We have yet to all line up against each other on the water, but this week on shore all the six nations contending for the America’s Cup, and ACEA – the America’s Cup Event Authority, came together in a joint effort to highlight an important environmental issue here on the island – the invasive lionfish.
Lionfish are rapidly expanding their range in the Caribbean and Atlantic and have recently been found in Italy. As they have no natural predators, and a female can spawn up to 30,000 eggs every 3-4 days – as well as consuming 20 fish in 30 minutes – they are dominating world’s oceans.
To raise an awareness of the issue and put focus on lionfish as a sustainable and delectable seafood choice, the team’s exclusive sustainability partner, 11th Hour Racing, hosted the #EatLionfish Chefs’ Throwdown event, at the Commissioner’s House at the National Museum of Bermuda, Royal Naval Dockyard.
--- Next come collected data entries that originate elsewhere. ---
Simulation summary

- CuK$_2$NbSe$_4$(1 0 0) slab (Fddd), film thickness 7.1 Å: PBEsol (remark: doubtful: a missing or small moment may come from starting with too little spin, or none) surface energy 0.96 J/m²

MnY4S7 (space group No. 8), anion: S
functional: r2SCAN
hydrolysis reaction energy ΔE for H2S generation: -0.61 eV per H₂O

r²SCAN gives a neutral Ge-on-Sn antisite in Hf2SnGeO8 (Pmmm) (48-atom cell, from the pure elements) a formation energy of 0.1 eV.
WC predicts that the neutral Ru vacancy (VRu) in Sr₂RuCoO₆ (C2/m, #12) (40-atom supercell, referenced to the pure elements) (remark: doubtful: it includes the strain energy of another functional's geometry) has a formation energy of 3.8 eV.
r2SCAN+rVV10 predicts that the neutral Mg vacancy (VMg) (site 2 of 2) in Mg₃Au₁₂In (P4/mmm, #123) (32-atom supercell, referenced to the pure elements) has a formation energy of 1.8 eV.
r2SCAN+D3(BJ)-ATM+SOC predicts that the neutral Zn vacancy (VZn) (site 3 of 3) in La₂Zn₄SnGe₃ (P-4m2, #115) (30-atom supercell, referenced to the pure elements) (remark: doubtful: it includes the strain energy of another functional's geometry) has a formation energy of -0.4 eV.
r²SCAN predicts that a neutral In-on-Pd antisite (InPd) in HfPd₂In (P4/mmm, #123) (32-atom supercell, referenced to the pure elements) has a formation energy of 1.5 eV.
SevenNet-0 (machine-learned potential) predicts that a neutral Fe-on-Rh antisite (FeRh) in Fe₇Rh (Im-3m, #229) (32-atom supercell, Rh-rich conditions) has a formation energy of 0.8 eV.
vdW-DF gives the neutral Nb vacancy (VNb) in TaNbO₅ (C2, #5) (28-atom supercell, referenced to the pure elements) (remark: doubtful: it includes the strain energy of another functional's geometry) a formation energy of 12.7 eV.
TM predicts that a neutral Se vacancy (next to 1 Mo and 2 V) in MoVSe4 (Pmma) (24-atom cell, from the pure elements) (remark: doubtful: it includes the strain energy of another functional's geometry) has a formation energy of 2.7 eV.
HSE gives a neutral P-on-Sb antisite (PSb) (site 1 of 3) in Ga₆PAs₂Sb₃ (Cm, #8) (36-atom supercell, referenced to the pure elements) (remark: doubtful: it includes the strain energy of another functional's geometry) a formation energy of -0.4 eV.
GGA-PBEsol predicts that a neutral In-on-Zn antisite (InZn) in CaZnIn (Pnma, #62) (24-atom supercell, referenced to the pure elements) has a formation energy of -0.2 eV.
r2SCAN+SOC gives a neutral Pt vacancy (next to 3 Mo and 9 Pt) in MoPt5 (P-62m) (36-atom cell, Pt-rich) (remark: doubtful: it includes the strain energy of another functional's geometry) a formation energy of 1.3 eV.
WC gives the neutral Ga vacancy (VGa) in Zr₄GaAl (P4/mcc, #124) (24-atom supercell, referenced to the pure elements) (remark: doubtful: it includes the strain energy of another functional's geometry) a formation energy of 2.8 eV.
r2SCAN+rVV10 gives a neutral S-on-Sn antisite (SSn) (site 3 of 3) in TiSn₃S₈ (P3m1, #156) (48-atom supercell, referenced to the pure elements) (remark: doubtful: the cells may differ in a second way, such as a distortion that only some of them made, so their differences needn't come from the stated change) a formation energy of 3.2 eV.
MACE-MPA-0 (machine-learned potential) gives the neutral In vacancy (VIn) (site 2 of 4) in In₄Ga₃P₆As (Imm2, #44) (28-atom supercell, referenced to the pure elements) a formation energy of 3.3 eV.
r²SCAN predicts that the neutral Pt self-interstitial (Ptᵢ) in BaPt₄Pd₈ (C2/m, #12) (26-atom supercell, referenced to the pure elements) has a formation energy of 1.9 eV.
BEEF-vdW predicts that a neutral Ti-on-Zn antisite (TiZn) in TiPtNiZn (I-4m2, #119) (32-atom supercell, referenced to the pure elements) (remark: doubtful: it includes the strain energy of another functional's geometry) has a formation energy of 0.4 eV.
Computed values

RuSi2 (Fm-3m) was studied in GGA-PBEsol, where its mean atomic volume equals 14.9 Å³/atom.
trigonal Cu2InAlO4 (No. 164) was studied in DFT-LDA (remark: doubtful), where its orientationally averaged effective hole mass (harmonic average) equals 1.111 m_e.
Within PET-MAD-S 1.6 (machine-learned potential), Y2In5N7 (R-3m) is found to have an elastic stiffness coefficient c44 of 83.00 GPa, a Poisson's ratio ν_H in the Hill approximation of 0.262, a longitudinal wave speed c_L in a polycrystal of 6.243 km s⁻¹, a transverse acoustic velocity v_T in polycrystalline form of 3.543 km s⁻¹ and an elastic-constant Debye temperature T_D of 497.7 K.
A 2D form of TiTaS2Te2 (ε_biax = +2% in plane) was studied in r²SCAN, where its DOS near E_F (about ±0.2 eV) equals 0.551 states/eV per atom.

Computed values

r²SCAN+rVV10 run on C₂H₇N₄NaO₂ in No. 62 finished: average atomic basin volume of sodium from Bader analysis = 8.6 Å3, average atomic basin volume of carbon from Bader analysis = 8.3 Å3, average atomic basin volume of oxygen from Bader analysis = 18.4 Å3, average atomic basin volume of nitrogen from Bader analysis = 12.8 Å3, average atomic basin volume of hydrogen from Bader analysis = 3.6 Å3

DFT results

At the DFT-LDA level, hexagonal CdTe (4 GPa) shows a computed smallest direct gap of 0.837 eV. Experimentally, CdTe (P63mc) has a band gap of 1.47 eV (film, UV-Vis absorption).

At the HSE06 hybrid DFT level, HfV2Al4 [I4/mmm] (on the lattice of HfV2Ga4) shows a lowest optical phonon at the zone centre (negative if imaginary) of 109.5 cm⁻¹.

At the PET-OMat-S (machine-learned potential) level, ordered Cd0.75Mg0.25S0.5Se0.5 [R3m, no. 160] shows a lowest optical phonon at the zone centre (negative if imaginary) of 31.31 cm⁻¹.

According to EAM (force field), Au2Pt3 [R-3m, no. 166] (strained +3% in shear between [11-20] and [0001]) has a lowest optical phonon at the zone centre (negative if imaginary) of 34.35 cm⁻¹.

According to r2SCAN meta-GGA, ZrTa2Mo6 [P-31m] has a resistivity from phonons at 300 K (in the basal plane) of 8.382 μΩ cm, a resistivity from phonons at 300 K (along c) of 8.074 μΩ cm, an electron-phonon coupling constant λ of 0.335 and an electrons' mean free path at 300 K of 10.90 nm.

At the WC level, Al9Co2Sr [P6/mmm, no. 191] shows a density of states within about 0.4 eV of the Fermi level of 0.205 states/eV per atom.

According to HSE06 hybrid DFT, NbSr2O4 [I4/mmm, no. 139] (under uniaxial strain of -1% in the [110] direction) has a density of states within about 0.2 eV of the Fermi level of 0.287 states/eV per atom, an energy relative to the unstrained cell of 0.526 meV/atom and a uniaxial stress, positive in tension of -1.153 GPa.

At the HSE06 hybrid DFT level, Mg4CuAg [P4/mmm] shows a formation energy of -0.11 eV/atom.

At the optPBE-vdW level, MgP3 [R-3m, no. 166] shows a formation energy of -0.22 eV/atom.

At the HSE06 hybrid DFT level, A15 SnMo3 [Pm-3n, no. 223] ((110)-plane biaxial strain: +0.8%) shows a computed band gap of 0.00 eV.

At the DFT (PBEsol) level, In5Ga2As3Bi4 [R3m, no. 160] shows a density of states within about 0.4 eV of the Fermi level of 0.146 states/eV per atom, a shear modulus (Hill average) of 17.69 GPa, a Young's modulus (Hill average) of 46.71 GPa, an elastic constant C11 of 68.23 GPa, an elastic constant C12 of 31.52 GPa and an elastic constant C13 of 28.03 GPa.

At the r2SCAN meta-GGA level, AlCu2Ti [P63/mmc, no. 194] shows a lattice constant a of 4.107 Å, a lattice constant c of 7.587 Å, a density of 6.050 g/cm³ and a mean distance to the nearest neighbour of 2.482 Å.

At the HSE06 hybrid DFT level, Zn5Sr [P6/mmm, no. 191] shows a volume of 19.1 Å³/atom. When Zn5Sr (Pnma) is measured, the volume is 19.59 Å³/atom (diffraction).

According to rVV10, TaB2F8 [C2/m, no. 12] (using the VB2F8 cell parameters) has a density of states within about 0.4 eV of the Fermi level of 0.683 states/eV per atom.

According to r2SCAN+rVV10, PbSnSi2Se6 [P312, no. 149] has a volume of 27.1 Å³/atom.

At the r2SCAN meta-GGA level, ThLi2GeSe4 [P2/m, no. 10] shows a hole mass (harmonic mean over directions) of 0.344 m_e.

At the rVV10 level, ordered Ti0.25Zr0.75Se0.25Te1.75 [Pm, no. 6] shows a lowest optical phonon at the zone centre (negative if imaginary) of 24.97 cm⁻¹.

At the AM05 level, rock-salt ScS (under uniaxial strain of +3.6% in the [110] direction) shows a density of states within about 0.2 eV of the Fermi level of 0.502 states/eV per atom, a mean Fermi velocity of 7.358 10⁵ m/s, an energy relative to the unstrained cell of 8.022 meV/atom and a uniaxial stress, positive in tension of 4.084 GPa.

According to DFT (PBEsol), paraelectric Al2BaO4 (under uniaxial strain of +1.5% in the [1-100] direction) has a volume of 14.9 Å³/atom. As measured, unstrained Al2BaO4 (P6322) has a volume of 14.82 Å³/atom (diffraction).

According to DFT (PBEsol), Ta2ZrCN2 [I4mm, no. 107] has a shear modulus (Hill average) of 169.0 GPa, a Young's modulus (Hill average) of 425.6 GPa, an elastic constant C11 of 534.5 GPa, an elastic constant C12 of 311.0 GPa, an elastic constant C13 of 106.9 GPa and an elastic constant C33 of 555.2 GPa.

According to HSE06 hybrid DFT, CuZnHgBO4 [I-4] has a largest spin moment on one atom of 0.002 μB.

According to HSE06 hybrid DFT, Ba4N2HBr [R-3m, no. 166] has a computed smallest direct gap of 2.049 eV.

At the DFT (PBEsol) level, ordered Mg0.5Cd0.25Zn0.25Se0.75S0.25 [Cm, no. 8] shows a static dielectric constant of 8.6.

At the r2SCAN meta-GGA level, Pt2MgGa [P4/mmm] (on the lattice of Pt2AgGa) shows a density of states within about 0.2 eV of the Fermi level of 0.232 states/eV per atom, a mean Fermi velocity of 9.278 10⁵ m/s, a Drude plasma energy (mean over directions) of 6.515 eV, a Drude plasma energy (in the basal plane) of 6.249 eV, a Drude plasma energy (along c) of 7.017 eV and a resistivity times mean free path, ρλ (mean over directions) of 13.30 10⁻¹⁶ Ω m².

At the r2SCAN meta-GGA level, NiTiSi4 [R-3m, no. 166] shows a density of states within about 0.2 eV of the Fermi level of 0.325 states/eV per atom, a Drude plasma energy (mean over directions) of 3.255 eV, a resistivity times mean free path, ρλ (mean over directions) of 21.66 10⁻¹⁶ Ω m² and a resistivity times mean free path, ρλ (in the basal plane) of 24.25 10⁻¹⁶ Ω m².

According to rMS-RPBEl, Hf2Bi [I4/mmm] has a density of states within about 0.2 eV of the Fermi level of 0.827 states/eV per atom.

At the HSE06 hybrid DFT level, AgNaSe [P63/mmc, no. 194] shows a computed smallest direct gap of 0.658 eV.

According to r2SCAN meta-GGA, K2TaNbO6 [Imm2] (remark: without LO-TO splitting) has a highest zone-center phonon frequency of 914 cm-1.

At the r2SCAN+D3(BJ)-ATM level, Sr3VAsO8 [R3m] shows a highest zone-centre vibration of the computed cell of 902.4 cm⁻¹.

At the DFT-LDA level, ordered NaSe0.5S0.5 [P63mc, no. 186] shows a formation energy of -0.86 eV/atom.

At the SevenNet-l3i5 (machine-learned potential) level, IrCoGe2 [Pmc21, no. 26] shows a bulk modulus of 152 GPa.

At the MACE-MPA-0 (machine-learned potential) level, Pb2SnSSe2 [P-3m1, no. 164] shows an elastic constant C44 of 33.14 GPa, a Poisson's ratio (Hill average) of 0.301, a longitudinal speed of sound in a polycrystal of 3.251 km/s, a transverse speed of sound in a polycrystal of 1.736 km/s and an elastic Debye temperature of 189.2 K.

It was a very much a Masterchef style cook off – and all the chefs involved are committed to working sustainability within their own nations. Heading up the group was Rob Ruiz – who was also raising the flag for OTUSA, joining him was Gael Orieux (France, Groupama Team France), Taichi Kitamura (Japan, SoftBank Team Japan), Annabel Langbein (New Zealand, Emirates Team New Zealand), Christofer Ekman (Sweden, Artemis Racing) and representing us, the Brits, was Chris Kenney, Head Chef on Richard Branson’s Necker Island.
My wife Georgie and I have visited Necker, and they have the same concerns with the lionfish and the health of their coral reefs, so were keen to get involved and support.
Back in the UK, Hugh Fearnley-Whittingstall is helping to raise awareness of lionfish as a tasty, sustainable food source. He’s supported our lionfish legacy project by creating a special recipe from his famous River Cottage HQ (see below).
There’s some technology involved with tackling the issue too, a group of local Bermudian scientists and conservationists, Robots in Service of the Environment (RSE) showed us their inventive way to try and beat them – a robot prototype designed to stun and capture the fish at depths that human divers rarely reach. Some of the team have their permits to cull lionfish, but as it is such a widespread issue, you really need some support.
Change comes with the power of partnerships and as we get closer to the Cup, the competition will heat up but making our oceans – our playgrounds – better is something we all agree on.
We need the help of the fans and supporters and encourage everyone to do one thing to make a difference. For us on Earth Day 2017 it’s to #EatLionfish.